We get lots of comments on the @BBCRealityCheck feed about the BBC being funded by the European Union, so here are the facts.
BBC public service news programmes are not allowed to take any external funding, including from the EU.
BBC World Service is funded by the licence fee and some UK government money. Money is also raised by advertising outside the UK and by commercial activities.
There are three areas that do not influence BBC editorial policy that benefit from EU money
BBC Media Action
BBC Media Action is independent from the BBC - it is an international development charity set up by the BBC. In 2017-18 it received about £3.1m from the EU, which was just under 9% of its funding.
Its two biggest individual donors were the UK's Foreign and Commonwealth Office and Department for International Development.
Research and Development
The BBC applies for grants to help fund its research into broadcasting technology that has contributed to developments such as Freeview and DAB digital radio.
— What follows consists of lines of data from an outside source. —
DFT results

r²SCAN+U run on Mg6FeO8 [Fm-3m] finished: density of states effective mass for electrons = 1.3 mₑ, effective density of states in the conduction band at room temperature = 3.8e+19 per cm³, energy distance to the next-lowest conduction band with the same spin orientation = 0.22 eV, effective mass of a hole (m*_h) = 44 mₑ, density of states effective mass of holes = 21 mₑ, 300 K effective density of valence-band states N_V = 2.4e+21 per cm³
r2SCAN run on MgSc₂Y [#123] finished: principal EFG component V_zz at the Mg site = -0.28 ×10²¹ V/m², EFG asymmetry (Mg) = 0.00, magnitude of the Mg quadrupole coupling constant = 1.37 MHz, highest Mg NQR frequency = 0.411 MHz
HSE06 run on CuLa₂S₅Ti [#36] finished: theoretical band-gap energy = 1.38 eV
r2SCAN run on B₂CaLaPd₈ [#191] finished: principal EFG component V_zz at the Ca site = 2.75 ×10²¹ V/m², EFG asymmetry (Ca) = 0.00, magnitude of the Ca quadrupole coupling constant = 2.71 MHz, highest Ca NQR frequency = 0.581 MHz, principal EFG component V_zz at the La site = 11.7 ×10²¹ V/m², EFG asymmetry (La) = 0.00
r2SCAN run on BaCu₂LaSi₂ [#164] finished: rigidity modulus = 35.5 GPa, Young's modulus = 90.5 GPa, Poisson ratio = 0.27, density ρ = 5.45 g/cc, bulk modulus −V(∂P/∂V) = 66.7 GPa, A_U = 0.03
r²SCAN+rVV10 run on InUI6 [C2/m] finished: net magnetization = 0.10 T, spin polarization ratio at the Fermi level = 80 %
r2SCAN run on CuHfIn [#63] finished: number of 5p electrons per indium atom in filled states = 2.5, DOS-weighted average of E − E_F over occupied In 5p states = -3.45 eV
HSE06 run on BiTaTe₂ [#1] finished: theoretical band-gap energy = 0.00 eV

Calculated properties

At the HSE06-D3(BJ)//r2SCAN+rVV10 level, H2 adsorbed on methyl-modified amorphous SiO2 (SiOCH surrogate, 2.8 Si-CH3 and 1.4 OH groups/nm²) with O-H* converted to O-MoOF3* by MoOF4 through HF elimination (surface cell area 1.45 nm²) (remark: not checked against measurements; one patch of a glass that a learned potential made; the reference surface relaxed to a lower form; the slab may have a lower form) shows a molecular adsorption energy (negative if bound) of -0.11 eV.
At the DFT (r2SCAN) level, a Zn atom (with a share of the trapped electrons; neighbours O at 1.99, 2.02 and 2.03 Å; nearest metal In at 2.55 Å; 5.51 Å from the defect) at interstitial H (charge -1; as a hydroxyl; nearest metals Zn at 2.5 Å, Ga at 2.6 Å, Ga at 2.6 Å, Zn at 2.7 Å and In at 3.0 Å) in amorphous InGaZnO4 (remark: a learned potential made the glass; it may ionize in a larger cell; metals trap two of the electrons, and in HSE06 such forms are almost never as stable as charge +1; includes a lasting rearrangement of the glass) shows a gain of s electrons in the atom's sphere (relative to the same atom without the defect) of 0.08.
At the rev-vdW-DF2//r2SCAN+rVV10 level, HfCl4 adsorbed on a full inhibitor layer of benzaldehyde (bound by benzaldehyde → C7H5O* + ½ H2; 2.5 per nm²), less one molecule per cell, on bare Ru(0001) (1.57 nm² cell) (remark: not checked against measurements) shows a molecular adsorption energy (negative if bound) of -1.28 eV.
According to RPBE ΔSCF on r2SCAN+rVV10 geometries, a C atom (bonded to 2 H and 2 C; C-C 1.52 Å) of intact adsorbed BuSH on Mo(110)-(2×1) with 0.5 ML of O in threefold hollow sites (surface coverage 0.89 nm⁻²) (remark: its lab check passed, but had no case like this; at best metastable, as a reacted form is lower; the hole is probably overscreened in this small cell) has a core-level C 1s binding energy (from the Fermi level, calibrated to one measured line) of 285.02 eV.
| compound | space group | method | remark | energy relative to the composition-weighted average of TiS₂ and ZrS₂ in their P21/c forms [meV/atom] |
|---|---|---|---|---|
| triclinic ZrTi₃S₈ | P1 | HSE06 | doubtful: it includes the strain energy of another functional's geometry | 15.02 |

* O at the Σ11 (332)[1-10] symmetric tilt grain boundary in bcc Mo, interstitial, 4.3 solute atoms per nm²: DFT-r2SCAN shortest O–Mo interatomic distance 1.99 Å, Bader charge on the oxygen solute -1.24 e, expansion normal to the boundary relative to the clean boundary 0.24 Å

In 2017-18 it received a grant from the EU of €1,282,331 (£1,145,572).
Independent Production Companies
Some production companies (not in-house ones) apply for grants that may be part-funded by the EU, which provide incentives to make programmes in particular regions of the UK.
This is particularly the case for drama productions - news, current affairs and factual programmes do not use such incentives.
In 2014-15 (the most recent figures provided by the BBC) less than 2% of independently-produced programmes on the BBC used such incentives, which accounted for an average of 6% of their programme budgets.